• TEXT UNDER STUDY:

FAQ
Hi,

In the original MapReduce paper from Google, it mentioned
that healthy workers can take over failed task from other
workers. Does Hadoop has the same failure recovery strategy?
Also the other question is, in the paper, it seems the nodes can
be added/removed while the cluster is running jobs. How does
Hadoop achieve this? Since the slave locations are saved in the
file and the master doesn't know about new nodes until it
restart and reload the slave list.

Thanks,

Ming Yang

Search Discussions

  • Owen O'Malley at Oct 19, 2007 at 4:02 am

    On Oct 18, 2007, at 8:05 PM, Ming Yang wrote:

    In the original MapReduce paper from Google, it mentioned
    that healthy workers can take over failed task from other
    workers. Does Hadoop has the same failure recovery strategy?
    Yes. If a task fails on one node, it is assigned to another free node
    automatically.

• PROBLEM TO SOLVE: According to the Hadoop forum thread, what happens when a task fails on one node? Please answer in one sentence.

• DATA UNDER STUDY:
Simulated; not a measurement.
{"formula": "NH4Mg(HSO4)(SO4)·2H2O", "space_group": "P-1", "property": "relaxed structure and formation energy", "method": {"name": "r²SCAN+rVV10", "program": "dft", "known_error": "On molecular and organic crystals with hydrogen in our tests, none with a Hubbard U, it put 14 formation energies 0.1 eV per atom below their measured enthalpies, and made volumes 5% too small, on average. Its competing phases and elements may have used any of our builds. Put on one zero, their energies agreed within 0.13 meV per atom in nine of ten, but about one magnetic run in fifty ended in another state."}, "notes": ["The hull is built from a list of measured and predicted phases of these elements, in the same method. Most of those were relaxed by a learned potential and then loosely by DFT, which in a few left the potential's cell as it was.", "The formation energy leaves out zero-point energy, which matters with so much hydrogen, and in our tests those of compounds rich in N–H bonds lay 0.06 to 0.19 eV per atom below their measured enthalpies.", "A label such as H1 counts that element's sites, in the structure's order.", "Our list of phases has no other structure of this formula, so none was compared.", "The gap in r²SCAN+rVV10 is typically 20 to 30% too narrow, by our tests."], "values": {"formation_energy_eV_per_atom": -1.359, "energy_above_hull_meV_per_atom": 0, "cohesive_energy_eV_per_atom": 4.07, "band_gap_eV": 6.14, "gap_is_direct": false, "least_direct_gap_eV": 6.17, "density_g_per_cm3": 2.18, "volume_Å3_per_atom": 8.99, "magnetic_order": "none", "dimensions_of_bonding": 1, "is_polar": false, "nearest_neighbours_Å": {"H–O": 0.97, "N–H": 1.02, "S–O": 1.45, "Mg–O": 2.04}, "neighbours": {"N": "4 H (1 at 1.02 and 3 at 1.03 Å)", "H1 and H9": "1 O at 0.98 Å, facing 1 O at 1.79 to 1.84 Å (O–H···O 149 to 152°)", "H2, H4 and H8": "1 N at 1.03 Å, facing 1 O at 1.78 to 1.94 Å (N–H···O 165 to 174°)", "H3": "1 O at 0.97 Å, facing 1 O at 2.33 Å (O–H···O 132°)", "H5": "1 O at 1.04 Å, facing 1 O at 1.47 Å (O–H···O 178°)", "H6": "1 N at 1.02 Å, facing 1 O at 2.07 Å (N–H···O 152°)", "H7": "1 O at 0.97 Å, facing 1 O at 2.15 Å (O–H···O 150°)", "Mg": "6 O (1 at 2.04, 1 at 2.05 and 4 at 2.06 Å) [MgO₆ octahedron, angles 86 to 93°]", "S1 and S2": "4 O at 1.45 to 1.56 Å", "O1, O4, O7 and O10": "1 S at 1.46 to 1.48 Å and 1 Mg at 2.04 to 2.06 Å", "O2 and O9": "1 S at 1.45 to 1.47 Å", "O3": "1 H at 1.47 Å (bonded to another atom) and 1 S at 1.49 Å", "O5 and O6": "2 H at 0.97 to 0.98 Å (107° apart) and 1 Mg at 2.06 Å", "O8": "1 H at 1.04 Å and 1 S at 1.56 Å"}, "lowest_mixture_of_other_formulas": [{"formula": "MgSO4·H2O", "space_group": "C2/c", "share_of_atoms": 0.391, "formation_energy_eV_per_atom": -1.841, "structure_is_from": "the Materials Project"}, {"formula": "(NH4)3(HSO4)(SO4)", "space_group": "P-1", "share_of_atoms": 0.377, "formation_energy_eV_per_atom": -0.974}, {"formula": "(H5O2)2(SO4)", "space_group": "P-42_1c", "share_of_atoms": 0.184, "formation_energy_eV_per_atom": -1.153, "structure_is_from": "the Materials Project"}, {"formula": "(H3O)HSO4", "space_group": "P2_1/c", "share_of_atoms": 0.048, "formation_energy_eV_per_atom": -1.214, "structure_is_from": "the Materials Project"}], "energy_above_that_mixture_meV_per_atom": -2}, "structure": {"cell": {"a": 7.002, "b": 7.661, "c": 8.239, "alpha": 85.36, "beta": 73.81, "gamma": 76.95}, "sites": [["N", "2i", 0.2429, 0.261, 0.4937], ["H", "2i", 0.117, 0.0424, 0.8308], ["H", "2i", 0.1195, 0.3005, 0.4449], ["H", "2i", 0.1978, 0.5814, 0.1188], ["H", "2i", 0.2149, 0.3172, 0.6099], ["H", "2i", 0.2612, 0.7847, 0.488], ["H", "2i", 0.2718, 0.1246, 0.5063], ["H", "2i", 0.3224, 0.9212, 0.8488], ["H", "2i", 0.3687, 0.2972, 0.412], ["H", "2i", 0.3908, 0.4578, 0.1584], ["Mg", "2i", 0.253, 0.2527, 0.992], ["S", "2i", 0.2006, 0.618, 0.7648], ["S", "2i", 0.2899, 0.8999, 0.2357], ["O", "2i", 0.0527, 0.7215, 0.9071], ["O", "2i", 0.0857, 0.8699, 0.2645], ["O", "2i", 0.1422, 0.6678, 0.6041], ["O", "2i", 0.2024, 0.4242, 0.797], ["O", "2i", 0.2474, 0.0443, 0.8511], ["O", "2i", 0.261, 0.4578, 0.1361], ["O", "2i", 0.3118, 0.0837, 0.1879], ["O", "2i", 0.3437, 0.8705, 0.4094], ["O", "2i", 0.4025, 0.6555, 0.7486], ["O", "2i", 0.4388, 0.7714, 0.1164]], "relaxed_in": "r²SCAN+rVV10", "before_relaxation": {"source": "a calculated one from the Open Quantum Materials Database", "space_group": "P-1", "cell": {"a": 6.943, "b": 7.601, "c": 8.182, "alpha": 85.55, "beta": 73.63, "gamma": 77.18}, "sites": [["N", "2i", 0.2436, 0.2587, 0.4923], ["H", "2i", 0.1123, 0.05, 0.8231], ["H", "2i", 0.1183, 0.2988, 0.443], ["H", "2i", 0.2037, 0.5849, 0.1206], ["H", "2i", 0.2147, 0.3159, 0.6106], ["H", "2i", 0.2562, 0.782, 0.4936], ["H", "2i", 0.2729, 0.1201, 0.5046], ["H", "2i", 0.3141, 0.9181, 0.8497], ["H", "2i", 0.372, 0.2957, 0.4097], ["H", "2i", 0.3942, 0.452, 0.1623], ["Mg", "2i", 0.2548, 0.2512, 0.9917], ["S", "2i", 0.202, 0.6167, 0.764], ["S", "2i", 0.2884, 0.899, 0.2375], ["O", "2i", 0.0554, 0.7207, 0.9098], ["O", "2i", 0.0808, 0.8687, 0.2685], ["O", "2i", 0.1414, 0.6678, 0.6021], ["O", "2i", 0.2016, 0.4214, 0.7952], ["O", "2i", 0.2448, 0.0449, 0.8489], ["O", "2i", 0.2617, 0.4578, 0.137], ["O", "2i", 0.3117, 0.0841, 0.1873], ["O", "2i", 0.3425, 0.8712, 0.4123], ["O", "2i", 0.4074, 0.6538, 0.7456], ["O", "2i", 0.4364, 0.7674, 0.1165]]}}, "notes_on_the_results": {"notes": ["DFT reaches this structure both by itself and after a learned potential has taken the relaxation's first steps. No distortion of lower symmetry was looked for, except any that an order of spins or orbitals brings, so the crystal may be unstable against one.", "Through its 6 O, Mg shares corners with 4 S. Through its 4 O, each S shares corners with 2 Mg. That count leaves out N.", "The strongest bonds, judged by their lengths, form chains and separate NH₄ groups, and the shortest contact between those is H–O at 1.47 Å. That joins two of one kind of part, and not parts of different kinds. Between atoms other than H it is O–O at 2.51 Å.", "The formation energy is relative to N₂ molecules, H₂ molecules, hcp Mg, orthorhombic S₈ and O₂ molecules.", "No moments survive from a start with parallel spins.", "The band gap is indirect, from the zone-boundary point k = (0, 0, 0.5) to Γ. The least direct gap lies at Γ. Here k is in the reciprocal axes of the conventional cell."]}, "run_times": {"relaxation_and_ground_state": ["The learned potential PET-MAD, first guess at the structure, which DFT may not use (46 atoms): 24 s on 4 vCPUs (AMD EPYC).", "r²SCAN+rVV10 single point, 2 runs (46 atoms, spin-polarised): 19 s (32 k-points) and 23 s (36 k-points) on 16 vCPUs (Intel Xeon).", "r²SCAN+rVV10 relaxation, 3 runs (46 atoms): from 11 s (18 k-points, 10 steps) to 18 s (36 k-points, 13 steps) on 16 vCPUs (AMD EPYC), summing to 41 s.", "r²SCAN+rVV10 single point with band energies, 2 runs (46 atoms, 32 k-points): 6 s (bands at 14 k-points) and 14 s (bands at 120 k-points) on 16 vCPUs (AMD EPYC).", "Together these used 29 vCPU-minutes."]}}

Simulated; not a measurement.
{"formula": "Rb2Pb2S3", "space_group": "C2/c", "property": "orbital make-up of the electronic states", "method": {"name": "r²SCAN+rVV10, with Löwdin's projections of the states", "program": "our DFT code", "known_error": "In our tests on 61 crystals, our DFT code and VASP agreed within 0.05 eV on a centre and 1 point on a share nine times in ten, but another choice of orbitals often changes a share by 10 to 60% of itself, and typically moves a centre by 0.1 eV, or by 0.3 for an early metal's d and 0.7 for a metal's p."}, "notes": ["Our DFT code projects the states on free atoms' orbitals, made orthogonal by Löwdin's method, and our own script averages over energy, so counts and shares are approximate.", "A shell's centre is the mean energy of the middle 80% of its filled states, over all its element's atoms, and its marks are the means around their 10% and 90% points. Its count includes its share of the bonds, so a formally empty shell has one too.", "Energies are from the valence-band top, and states are counted down to −17 eV. A shell may have gaps between its marks, so its centre is a mean and needn't be a level. Weight in a distant band can pull a mark far out, and the centre too.", "The shares of the highest filled and the lowest empty state are means over any states that are degenerate with them. Those within 0.3 eV can differ, since a flatter band nearby can outweigh that state.", "The rest of the states lies in shells that aren't named, such as most elements' outer s, or in no orbital, as between the atoms. Most metals' empty p shells aren't projected on, so their neighbours' counts and shares take in part of that weight.", "These states are calculated without spin–orbit coupling, which would split Pb 6p and Rb 4p."], "caution": "The crystal's structure or ground state is in some doubt; see the notes after the results.", "structure": {"cell": {"a": 11.861, "b": 10.932, "c": 7.557, "beta": 114.23}, "sites": [["Rb", "8f", 0.0874, 0.1856, 0.0363], ["Pb", "8f", 0.1618, 0.4204, 0.4801], ["S", "4e", 0, 0.5808, 0.25], ["S", "8f", 0.2041, 0.0767, 0.7515]], "relaxed_in": "r²SCAN+rVV10", "starting_structure": "a calculated one from the Open Quantum Materials Database"}, "values": {"filled_shells": {"Rb 4p": {"electrons_per_atom": 6.0, "centre_eV": -10.65, "lower_mark_eV": -11.1, "upper_mark_eV": -10.4}, "Pb 6s": {"electrons_per_atom": 1.8, "centre_eV": -6.98, "lower_mark_eV": -10.4, "upper_mark_eV": -2.0}, "Pb 6p": {"electrons_per_atom": 1.8, "centre_eV": null, "lower_mark_eV": null, "upper_mark_eV": -0.8}, "S 3p": {"electrons_per_atom": 4.9, "centre_eV": -1.56, "lower_mark_eV": -4.0, "upper_mark_eV": -0.5}}, "shares_within_0.3_eV_of_the_valence_band_top_percent": {"S 3p": 76, "Pb 6s": 11, "Pb 6p": 10, "the rest": 3}, "shares_within_0.3_eV_of_the_conduction_band_bottom_percent": {"Pb 6p": 49, "S 3p": 18, "Pb 6s": 6, "the rest": 27}, "shares_of_the_highest_filled_state_percent": {"S 3p": 76, "Pb 6s": 11, "Pb 6p": 10, "the rest": 2}, "shares_of_the_lowest_empty_state_percent": {"Pb 6p": 51, "S 3p": 16, "Pb 6s": 4, "the rest": 30}}, "ground_state": {"method": "r²SCAN+rVV10", "program": "our DFT code", "energy_above_hull_meV_per_atom": 0, "magnetic_order": "none"}, "notes_on_the_results": {"notes": ["Part of Pb 6p lies far down, among the s bands, which pull its lower mark down to −11.5 eV, and can pull its centre too, which comes out at −3.12 eV, so neither is given as a value.", "The highest energy at which Rb 4p holds most of the states is −10.37 eV, and the next band begins 2.40 eV above that.", "The remaining notes are on the crystal's structure and ground state.", "Spin–orbit coupling narrows the gap in r²SCAN+rVV10 little, if at all. In our tests on such compounds of Pb, Bi or Po, that gap was typically 20 to 30% narrower than HSE06's, which may itself be too wide."]}, "run_times": {"this_property": ["Our DFT code, r²SCAN+rVV10 single point with density of states (14 atoms, 4×4×4 k-mesh, 8×8×8 k-mesh for the density of states): 67 s on 16 vCPUs (Intel Xeon)."]}}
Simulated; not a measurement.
{"formula": "Bi4SiSe7", "space_group": "P-3m1", "property": "point defect", "of": {"defect": "Bi vacancy", "site": ["Bi", "2d", "1/3", "2/3", 0.152]}, "method": {"name": "HSE06 supercell at one k-point, with the atoms held where r²SCAN+rVV10 left them after a search in PBEsol, and corrected for its size", "program": "VASP 6.6.1, with our DFT code for the band gap and the permittivities, and pydefect 0.10.1 for the correction"}, "notes": ["Only the nearest neighbours are listed, so longer bonds may be left out.", "The remaining notes are on the crystal's structure and ground state.", "The ground state's two gaps alone don't show whether spin–orbit coupling has inverted the bands.", "Without spin–orbit coupling, the gap in r²SCAN+rVV10 of a compound of Pb, Bi or Po can be far wider than the real one, as it is in PbTe and Bi₂Te₃.", "With spin–orbit coupling a gap in r²SCAN+rVV10 is usually too narrow, unless the bands are inverted, so it needn't be nearer the real one than the gap without."], "caution": "Some of these results are doubtful; see the notes after them.", "values": {"host_band_gap_eV": 0.8}, "structure": {"cell": {"a": 4.093, "c": 22.798}, "sites": [["Bi", "2d", "1/3", "2/3", 0.152], ["Bi", "2d", "1/3", "2/3", 0.4143], ["Si", "1a", 0, 0, 0], ["Se", "1b", 0, 0, 0.5], ["Se", "2c", 0, 0, 0.2214], ["Se", "2d", "1/3", "2/3", 0.655], ["Se", "2d", "1/3", "2/3", 0.9355]], "relaxed_in": "r²SCAN+rVV10", "starting_structure": "a calculated one from the Alexandria database"}, "ground_state": {"method": "r²SCAN+rVV10", "program": "our DFT code", "energy_above_hull_meV_per_atom": 112, "magnetic_order": "none"}, "notes_on_the_results": {"notes": ["By its imaginary polar vibration the perfect crystal would distort at 0 K, and these numbers are for the undistorted form.", "Charges from +3 to −1 were calculated, in a supercell of 84 atoms whose images lie 10.8 Å apart. There, at one mean-value k-point, away from Γ, VASP relaxed 16 defect structures with PBEsol, and then, with r²SCAN+rVV10, the best at each charge that the defect held. A relaxation stops, often at its first step in the second functional, once it is predicted to gain under 4 meV more in the first or 8 meV in the second, and that gain is counted. One that runs out of steps may have up to 50 meV left. The size correction (after Kumagai and Oba) uses a static permittivity taken as 17 to over 200 by axis. In our DFT code's perturbation theory with r²SCAN a polar vibration is imaginary, at 87i cm⁻¹, so the crystal has no static permittivity of its own, and that vibration is taken as real and very soft. Of two sites it is on the one that is lowest at a charge of +1, by 1.58 eV in PBEsol. Its other charges were started only there, and on another site its levels may differ.", "VASP then ran HSE06 on four of the defect's structures and on the perfect cell, with the atoms held. Those are the states that were stable in r²SCAN or might become so, and the hybrid hasn't tested any other charge. The valence-band top is the perfect cell's highest level, moved by r²SCAN's step from its k-point to the true top, and the gap of 0.8 eV is HSE06's by our DFT code. These values leave out spin–orbit coupling, which narrows the ground state's gap by 0.49 eV.", "As the Fermi level rises through the gap, the defect's charge seems to go from +3 to 0, then −1. (+3/0) isn't settled: at a charge of +2, not every starting structure settled in the search for a distortion that traps its electron. Whatever that state's energy, the charges +3 and +1 cross 0.60 eV above the valence-band top and 0.21 eV below the conduction-band bottom. The charge of 0 may not be stable at all, since the state at a charge of +2 may lie lower. (0/−1) isn't settled, and came out 0.73 eV above the valence-band top and 0.07 eV below the conduction-band bottom.", "Counting from the valence-band top, the study from r²SCAN+rVV10's energies, in the same gap, has (+3/+1) unsettled at 0.28 eV; (+1/0) at 0.32 eV; (0/−1) at 0.63 eV.", "At a charge of 0, with one unpaired electron and 34% of the atoms' spin on one Si, one Se atom nearby moves 1.0 Å away from the site, and then has 1 Si at 2.27 Å. At a charge of −1, its 6 nearest Se (at first 2.84 to 3.09 Å away) move by up to 0.6 Å outwards and 0.2 Å inwards. At a charge of +3, its 6 nearest Se (at first 2.84 to 3.09 Å away) move by up to 0.7 Å outwards and 0.3 Å inwards.", "Not every starting structure settled in the search for a distortion that traps an electron at a charge of +3, so a lower state at a charge of +2 may have been missed.", "These further numbers aren't settled. By HSE06's own states, at +3, +1, 0 and −1, (+3/0) lies 0.25 eV below the conduction-band bottom."], "on_the_method": {"known_error": "This sort of defect wasn't checked systematically, but donors' levels deeper than 0.1 eV were 0.3 eV from measured ones on average, and anion vacancies' 0.5 eV."}}, "run_times": {"this_property": ["Our DFT code, r²SCAN single point, 2 runs (12 atoms): 6 s (36 k-points) and 10 s (144 k-points) on 4 vCPUs (AMD EPYC).", "Our DFT code, r²SCAN single point with band energies (12 atoms, 144 k-points, bands at 72 k-points): 12 s on 16 vCPUs (AMD EPYC).", "Our DFT code, r²SCAN single point with band energies, 2 runs (12 atoms, 144 k-points): 12 s (bands at 12 k-points) and 13 s (bands at 20 k-points) on 4 vCPUs (AMD EPYC).", "Our DFT code, HSE06 single point with band energies (12 atoms, 98 k-points, bands at 5 k-points): 4.4 min on 16 vCPUs (AMD EPYC).", "Our DFT code, r²SCAN single point with band energies (12 atoms, 98 k-points, bands at 4 k-points): 14 s on 4 vCPUs (AMD EPYC).", "Our DFT code, r²SCAN DFPT Γ-point phonons, permittivity and Born charges with their ground state (12 atoms, 144 k-points, 441-point k-mesh for the density and further k-points of its own for the field's response): 2.2 min on 16 vCPUs (AMD EPYC).", "pydefect, finite-size charge corrections, 35 runs: 3 to 11 s each on 4 vCPUs, summing to 2.8 min.", "Its runs, timed or not, include those on the perfect crystal, and the semilocal search for the defect's structures."]}}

• ANSWER SPACE: It is assigned to another free node automatically.